Buying one share of a stock will not lead to extensive financial gains or losses, but for those interested in a collectible from Facebook’s Friday initial public offering, the social network will issue paper stock certificates, according to its IPO filing.
CNNMoney reported that “investors” seeking to purchase a single Facebook share can turn to companies including GiveAShare.com and OneShare, adding that the trend has seen companies turn away from issuing paper shares, but Facebook said it would do so in its IPO filing with the Securities and Exchange Commission.
Buying one share is not cheap, however, as the $39 fee charged by both GiveAShare.com and OneShare, which covers purchasing the share and acquiring the certificate, could cost more than the share itself, with the IPO currently slated to be priced at $28 to $35 per share.
Both companies told CNNMoney they will begin offering Facebook shares as soon as trading commences, buying them at market price.
GiveAShare.com Founder Rick Roman told CNNMoney he was “surprised and delighted” when Facebook announced that it would issue paper certificates, saying that he usually updates stock prices on his site weekly, but he plans to adjust the price for Facebook several times Friday.
The company is also offering buyers a customized, larger frame to show off their Facebook shares, and Roman said users can personalize it with messages such as, “Mark Zuckerberg works for me! Official Facebook shareholder.”
Speaking about Facebook’s IPO, Roman told CNNMoney:
It interests people who are not ordinarily interested in the stock market. We’ve been getting people asking about it for a year. We think of ourselves as selling a product, not a stock. If the current share price is a few dollars higher than ours, we’ll eat the difference.
OneShare Chief Executive Officer Lance Lee told CNNMoney about three-quarters of his customers opt for fancier options in terms of framing their certificates, adding:
People who are buying one share typically never sell it. For the underlying company, it shows true brand loyalty.

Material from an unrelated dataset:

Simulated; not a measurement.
{"material": "amorphous Be₁O₀.₆₁N₀.₂₆ on monolayer WSe₂", "family": "amorphous insulators on monolayer channels", "design": {"channel": "WSe2", "host": "Be", "guest": null, "share": 0.1, "nitrogen": 0.3}, "what": "one periodic stack of amorphous Be₁O₀.₆₁N₀.₂₆ and monolayer WSe₂, with two interfaces", "formula": "Be103W12H8N28O65Se24", "method": "A stack is periodic, with one perfect trigonal prismatic sheet of 12 formula units between the two faces of a film of the insulator. The film was melted and quenched alone by the learned potential PET-MAD, with every mass set to 25 u, and four hydrogens on each face, which extra anions balance (two H₂O in an oxide). Restraints kept it within 21 Å, the anions apart, and each hydrogen on an anion near its face. That potential, with D3's dispersion, laid the sheet on the film and set the stack's height. Then r²SCAN+rVV10 relaxed its atoms for up to about eight steps at Γ, and r²SCAN at one other k-point lined up the sheet and the film's middle by the potentials at their atoms. The insulator's edges are medians over 6 cells of the glass alone, which PET-MAD quenched and r²SCAN relaxed. They are from PBE0 with 1/ε∞ of exact exchange, in one snapshot of PET-MAD's zero-point and 300 K vibrations. The sheet is cut from the 2H crystal, as r²SCAN+rVV10 relaxes that. Its edges are the free sheet's in HSE06, each moved as spin–orbit coupling moves r²SCAN's. The code is our DFT code, but for the crystal, the spin–orbit shifts and the glass's ε∞, which are VASP's.", "check_against_measurements": {"summary": "This method failed its check, against 20 barriers for holes by photoemission on MoS₂ and WS₂ of one or more layers. A change of insulator was 1.31 eV off (root mean square), where 0.5 was allowed and predicting no change gives 1.28. The values were 1.0 eV off, and the worst, one each of TiO₂ and ZnO, 2.5 eV. Three changes of channel on silica were 0.95 eV off, against 0.57. Six conduction edges by internal photoemission were from 0.4 eV too low to 1.4 eV too high. These figures are from before hydrogen was tethered to the anions in the melt. The channel's gap, which the barrier for electrons subtracts, is unchecked, as are the density, the permittivity and the bonds.", "properties": {}}, "caveats": ["The barriers rest on the dipoles of the film's faces, which the potential and the assumed amount of hydrogen set, and the standard errors leave that out. The potential feels no long-range field, and nothing keeps a film unpolarised. So a stack's barriers are for the film's middle, between faces whose own can differ by 2 eV. An insulator that is grown on a sheet may meet it quite differently, and its screening of the sheet's gap isn't included.", "A stack has a gap if r²SCAN gives it over 0.3 eV at its one k-point. The others are averaged in, and the mean is unsound if they are the majority.", "By our own rule, a cell is partly crystallised if its cations' strongest Bragg peak is over half a perfect crystal's. Glassy ones have 0.15 to 0.4 of it, and some lie between.", "The hybrid's gaps of these glasses can miss those of real films by about 2 eV either way. Silica's is 9.9 eV against a measured 8.9 (Afanas'ev and Stesmans, 2000).", "The quick quench leaves defects in some films, such as molecules of water, or silicon with under four anions."], "this_stack": {"electron_barrier_ev": 2.891, "hole_barrier_ev": 1.931, "r2scan_gap_at_one_k_point_ev": 1.798}, "mean_of_all_stacks": {"electron_barrier_ev": 3.007, "hole_barrier_ev": 1.815, "percent_with_a_gap": 100.0}, "partly_crystallised": false, "strongest_bragg_peak_of_the_cations": 0.103, "closest_pair_across_without_hydrogen": {"atoms": "Se–Be", "angstrom": 2.83}, "hydrogens_on_no_anion": 0, "oxygens_with_two_or_more_hydrogens": 0, "quench_ps": 15.6, "structure_from_learned_potential": {"lattice_angstrom": [[11.424, 0.0, 0.0], [-5.712, 9.894, 0.0], [0.0, 0.0, 24.754]], "sites_fractional": [["W", 0.1739, 0.6979, 0.0645], ["Se", 0.8406, 0.3639, 0.9961], ["Se", 0.8418, 0.3645, 0.1307], ["W", 0.3402, 0.0309, 0.0649], ["Se", 0.0078, 0.6971, 0.9968], ["Se", 0.0069, 0.6966, 0.1318], ["W", 0.1747, 0.1966, 0.0634], ["Se", 0.8414, 0.8626, 0.9966], ["Se", 0.8424, 0.8663, 0.1304], ["W", 0.3414, 0.5295, 0.0636], ["Se", 0.0085, 0.1974, 0.9956], ["Se", 0.0085, 0.198, 0.13], ["W", 0.5068, 0.863, 0.0646], ["Se", 0.1751, 0.5321, 0.9968], ["Se", 0.1752, 0.5303, 0.1298], ["W", 0.5067, 0.3625, 0.0637], ["Se", 0.1742, 0.0291, 0.9967], ["Se", 0.174, 0.0313, 0.1319], ["W", 0.6751, 0.6967, 0.0644], ["Se", 0.3411, 0.363, 0.9959], ["Se", 0.3405, 0.363, 0.1309], ["W", 0.8428, 0.0314, 0.0631], ["Se", 0.5087, 0.6964, 0.9979], ["Se", 0.5077, 0.6962, 0.1316], ["W", 0.6745, 0.1985, 0.0638], ["Se", 0.3398, 0.8651, 0.9984], ["Se", 0.3411, 0.8639, 0.1322], ["W", 0.8412, 0.5304, 0.0638], ["Se", 0.5063, 0.1956, 0.9965], ["Se", 0.5081, 0.1973, 0.1315], ["W", 0.0086, 0.8639, 0.0643], ["Se", 0.6743, 0.5297, 0.9968], ["Se", 0.6736, 0.5287, 0.1308], ["W", 0.0073, 0.3638, 0.0631], ["Se", 0.673, 0.0298, 0.9974], ["Se", 0.6765, 0.0314, 0.1296], ["N", 0.7787, 0.371, 0.4654], ["N", 0.4392, 0.0065, 0.8446], ["Be", 0.8054, 0.3314, 0.7896], ["Be", 0.0436, 0.697, 0.353], ["Be", 0.3198, 0.4959, 0.7233], ["O", 0.2623, 0.5699, 0.4203], ["O", 0.3519, 0.5636, 0.661], ["Be", 0.2059, 0.9739, 0.6775], ["Be", 0.392, 0.2631, 0.8507], ["N", 0.7879, 0.726, 0.2529], ["Be", 0.0506, 0.3259, 0.7409], ["O", 0.1769, 0.4628, 0.7445], ["Be", 0.5243, 0.9339, 0.7148], ["O", 0.2753, 0.1246, 0.8644], ["O", 0.9185, 0.3466, 0.7463], ["Be", 0.1866, 0.8995, 0.5247], ["Be", 0.6539, 0.3724, 0.4272], ["Be", 0.2377, 0.9041, 0.4159], ["Be", 0.1087, 0.0753, 0.4943], ["Be", 0.1365, 0.7801, 0.815], ["Be", 0.615, 0.1837, 0.7216], ["Be", 0.8197, 0.5176, 0.6428], ["N", 0.7132, 0.8063, 0.3552], ["Be", 0.9859, 0.6699, 0.5578], ["N", 0.1385, 0.1649, 0.4383], ["N", 0.0469, 0.5344, 0.4673], ["O", 0.4687, 0.5599, 0.3734], ["N", 0.7608, 0.9451, 0.2629], ["O", 0.3916, 0.4095, 0.4656], ["N", 0.8572, 0.6248, 0.5157], ["O", 0.1393, 0.3512, 0.4958], ["O", 0.3321, 0.033, 0.5288], ["O", 0.0863, 0.6273, 0.7059], ["Be", 0.3614, 0.0977, 0.5873], ["Be", 0.1869, 0.6964, 0.4893], ["O", 0.3237, 0.0742, 0.417], ["Be", 0.4257, 0.743, 0.5541], ["Be", 0.1202, 0.5639, 0.4095], ["O", 0.8011, 0.4565, 0.8131], ["Be", 0.7607, 0.9561, 0.3309], ["Be", 0.7525, 0.2846, 0.5844], ["Be", 0.9015, 0.7992, 0.5113], ["N", 0.553, 0.2784, 0.699], ["O", 0.2534, 0.1108, 0.7094], ["Be", 0.5511, 0.0909, 0.2864], ["Be", 0.5388, 0.7246, 0.3483], ["O", 0.5593, 0.6355, 0.8477], ["O", 0.7039, 0.9853, 0.5922], ["Be", 0.5522, 0.1576, 0.8259], ["O", 0.4659, 0.7978, 0.3772], ["Be", 0.3967, 0.8811, 0.8021], ["Be", 0.7407, 0.1014, 0.6351], ["O", 0.4011, 0.5985, 0.773], ["Be", 0.659, 0.6525, 0.7936], ["O", 0.3432, 0.7689, 0.6022], ["Be", 0.206, 0.6503, 0.5726], ["Be", 0.4977, 0.5481, 0.4382], ["Be", 0.934, 0.8362, 0.7898], ["Be", 0.3836, 0.1274, 0.4787], ["O", 0.6608, 0.4971, 0.3212], ["O", 0.5299, 0.7279, 0.2824], ["O", 0.5192, 0.262, 0.4844], ["Be", 0.9388, 0.9951, 0.5796], ["Be", 0.2934, 0.6883, 0.8595], ["O", 0.0125, 0.7407, 0.7773], ["Be", 0.5208, 0.4041, 0.4814], ["Be", 0.8713, 0.2234, 0.3707], ["Be", 0.766, 0.1401, 0.7396], ["O", 0.5341, 0.8928, 0.7782], ["N", 0.0874, 0.4471, 0.2526], ["Be", 0.3625, 0.7071, 0.6557], ["Be", 0.2462, 0.5589, 0.7937], ["O", 0.092, 0.5922, 0.3532], ["O", 0.0131, 0.9443, 0.263], ["Be", 0.067, 0.4542, 0.3209], ["O", 0.012, 0.9899, 0.8149], ["O", 0.5164, 0.8829, 0.5164], ["N", 0.3383, 0.0106, 0.6406], ["N", 0.0631, 0.1928, 0.7263], ["Be", 0.7268, 0.5055, 0.5487], ["N", 0.6771, 0.1788, 0.7855], ["N", 0.1139, 0.5119, 0.6113], ["Be", 0.058, 0.1709, 0.6602], ["O", 0.0749, 0.2054, 0.2692], ["O", 0.9712, 0.1001, 0.5331], ["Be", 0.2694, 0.2583, 0.5922], ["Be", 0.6834, 0.8405, 0.5818], ["O", 0.0638, 0.8496, 0.6803], ["Be", 0.7682, 0.8423, 0.4152], ["Be", 0.7869, 0.618, 0.2993], ["Be", 0.951, 0.7934, 0.2732], ["Be", 0.3976, 0.5251, 0.8392], ["O", 0.9378, 0.2594, 0.4271], ["Be", 0.5537, 0.6217, 0.5332], ["O", 0.6454, 0.7526, 0.7506], ["Be", 0.0564, 0.244, 0.4466], ["Be", 0.9718, 0.0562, 0.7654], ["Be", 0.6482, 0.4109, 0.8169], ["Be", 0.6508, 0.2536, 0.4975], ["Be", 0.1681, 0.2745, 0.3191], ["O", 0.9877, 0.021, 0.637], ["Be", 0.7661, 0.8911, 0.7469], ["N", 0.412, 0.2653, 0.6131], ["O", 0.1407, 0.7448, 0.5433], ["O", 0.8478, 0.2146, 0.2382], ["Be", 0.5378, 0.4228, 0.5947], ["Be", 0.1038, 0.2461, 0.5466], ["O", 0.5787, 0.9992, 0.2495], ["Be", 0.2357, 0.7195, 0.7351], ["Be", 0.5878, 0.8698, 0.2599], ["Be", 0.4943, 0.9445, 0.3745], ["O", 0.6548, 0.1644, 0.545], ["O", 0.8046, 0.7016, 0.8104], ["Be", 0.2142, 0.4593, 0.6289], ["Be", 0.4444, 0.412, 0.7733], ["O", 0.5479, 0.676, 0.4767], ["Be", 0.352, 0.8814, 0.6437], ["O", 0.7585, 0.0743, 0.3624], ["O", 0.8214, 0.8614, 0.5512], ["Be", 0.4506, 0.3633, 0.6747], ["Be", 0.3436, 0.7287, 0.414], ["Be", 0.0584, 0.592, 0.6433], ["O", 0.954, 0.6198, 0.6154], ["Be", 0.6735, 0.0263, 0.8058], ["Be", 0.2167, 0.2182, 0.7264], ["Be", 0.576, 0.293, 0.6347], ["O", 0.9005, 0.9016, 0.7324], ["N", 0.6352, 0.5105, 0.4321], ["Be", 0.1314, 0.0087, 0.8472], ["Be", 0.0026, 0.7107, 0.7131], ["O", 0.1591, 0.8862, 0.8571], ["N", 0.7053, 0.3999, 0.5996], ["Be", 0.4661, 0.129, 0.3808], ["Be", 0.4453, 0.9215, 0.4701], ["O", 0.5563, 0.027, 0.4302], ["Be", 0.6876, 0.7716, 0.289], ["N", 0.2507, 0.7329, 0.8021], ["O", 0.5823, 0.4979, 0.5395], ["N", 0.3718, 0.8144, 0.6992], ["O", 0.8521, 0.7802, 0.4433], ["N", 0.2644, 0.5369, 0.859], ["Be", 0.4953, 0.6008, 0.6329], ["Be", 0.8611, 0.6099, 0.7897], ["O", 0.6679, 0.005, 0.8701], ["Be", 0.3905, 0.1492, 0.6782], ["Be", 0.0127, 0.8491, 0.4384], ["O", 0.8562, 0.2548, 0.615], ["Be", 0.6248, 0.0169, 0.549], ["N", 0.2952, 0.8202, 0.4475], ["Be", 0.0988, 0.0875, 0.2854], ["O", 0.4198, 0.7927, 0.8934], ["O", 0.2216, 0.2022, 0.535], ["Be", 0.2158, 0.1331, 0.3931], ["O", 0.3533, 0.3678, 0.721], ["O", 0.9084, 0.3358, 0.3301], ["N", 0.7424, 0.9429, 0.4575], ["Be", 0.5957, 0.5294, 0.3699], ["Be", 0.3062, 0.0055, 0.8629], ["Be", 0.0116, 0.3503, 0.609], ["Be", 0.899, 0.5208, 0.4834], ["N", 0.54, 0.7034, 0.5833], ["Be", 0.6678, 0.4413, 0.7211], ["O", 0.602, 0.4832, 0.7711], ["O", 0.2029, 0.1586, 0.3327], ["Be", 0.6999, 0.0323, 0.4215], ["Be", 0.9427, 0.4874, 0.7231], ["Be", 0.5125, 0.9458, 0.8797], ["Be", 0.842, 0.9855, 0.5061], ["O", 0.5466, 0.5049, 0.6477], ["O", 0.0909, 0.824, 0.3932], ["N", 0.064, 0.9134, 0.4992], ["O", 0.9416, 0.6838, 0.3099], ["N", 0.8304, 0.5321, 0.709], ["Be", 0.0022, 0.2774, 0.2479], ["O", 0.8, 0.0344, 0.7703], ["Be", 0.7394, 0.0653, 0.2415], ["O", 0.2795, 0.6319, 0.522], ["Be", 0.3085, 0.5018, 0.3757], ["Be", 0.9783, 0.9181, 0.6806], ["Be", 0.6279, 0.3471, 0.3238], ["Be", 0.2494, 0.2967, 0.4786], ["Be", 0.8644, 0.9005, 0.2442], ["O", 0.4598, 0.0288, 0.3367], ["O", 0.5374, 0.282, 0.8423], ["N", 0.653, 0.078, 0.6893], ["Be", 0.8045, 0.2806, 0.2833], ["N", 0.1424, 0.2957, 0.6137], ["Be", 0.5174, 0.7464, 0.7683], ["Be", 0.5991, 0.8274, 0.4786], ["O", 0.5762, 0.2772, 0.3784], ["Be", 0.1858, 0.5053, 0.4844], ["N", 0.6506, 0.2589, 0.2785], ["Be", 0.7706, 0.6266, 0.4583], ["O", 0.1868, 0.4057, 0.3421], ["O", 0.3762, 0.3796, 0.8281], ["Be", 0.9181, 0.3721, 0.4521], ["H", 0.7443, 0.6742, 0.2184], ["H", 0.6455, 0.2812, 0.239], ["H", 0.1877, 0.4944, 0.2446], ["H", 0.0496, 0.4942, 0.2298], ["H", 0.4552, 0.7434, 0.9125], ["H", 0.6067, 0.6361, 0.8798], ["H", 0.7187, 0.9672, 0.8853], ["H", 0.1934, 0.4605, 0.8813]]}, "structure_after_r2scan": {"lattice_angstrom": [[11.424, 0.0, 0.0], [-5.712, 9.894, 0.0], [0.0, 0.0, 24.754]], "sites_fractional": [["W", 0.2224, 0.7545, 0.0627], ["Se", 0.8893, 0.4201, 0.9947], ["Se", 0.8888, 0.4206, 0.1303], ["W", 0.3892, 0.0875, 0.0632], ["Se", 0.0562, 0.7542, 0.9949], ["Se", 0.0555, 0.7528, 0.1306], ["W", 0.2227, 0.2539, 0.0627], ["Se", 0.8903, 0.9202, 0.9952], ["Se", 0.8896, 0.9207, 0.1303], ["W", 0.3895, 0.5863, 0.0624], ["Se", 0.0561, 0.2539, 0.995], ["Se", 0.0558, 0.2538, 0.1299], ["W", 0.5553, 0.9199, 0.0623], ["Se", 0.2214, 0.5867, 0.9958], ["Se", 0.2235, 0.5877, 0.1297], ["W", 0.5542, 0.419, 0.062], ["Se", 0.2222, 0.0866, 0.9958], ["Se", 0.2225, 0.0875, 0.1308], ["W", 0.7237, 0.7536, 0.0628], ["Se", 0.3882, 0.4195, 0.9944], ["Se", 0.3891, 0.4201,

However, should holders of a single Facebook share eventually decide to unload it, CNNMoney cautioned that they must deposit their shares with brokers and work through them, as well as surrendering their paper certificates. Roman spoke about Apple, which sold for $5 per share 15 years ago and closed trading Friday at $566.71:
I have to admit that we have been getting more calls and emails about people wanting to sell the Apple stock that they bought from us a long time ago. The interesting thing is that the certificate has collectible value, so it’s hard to give up.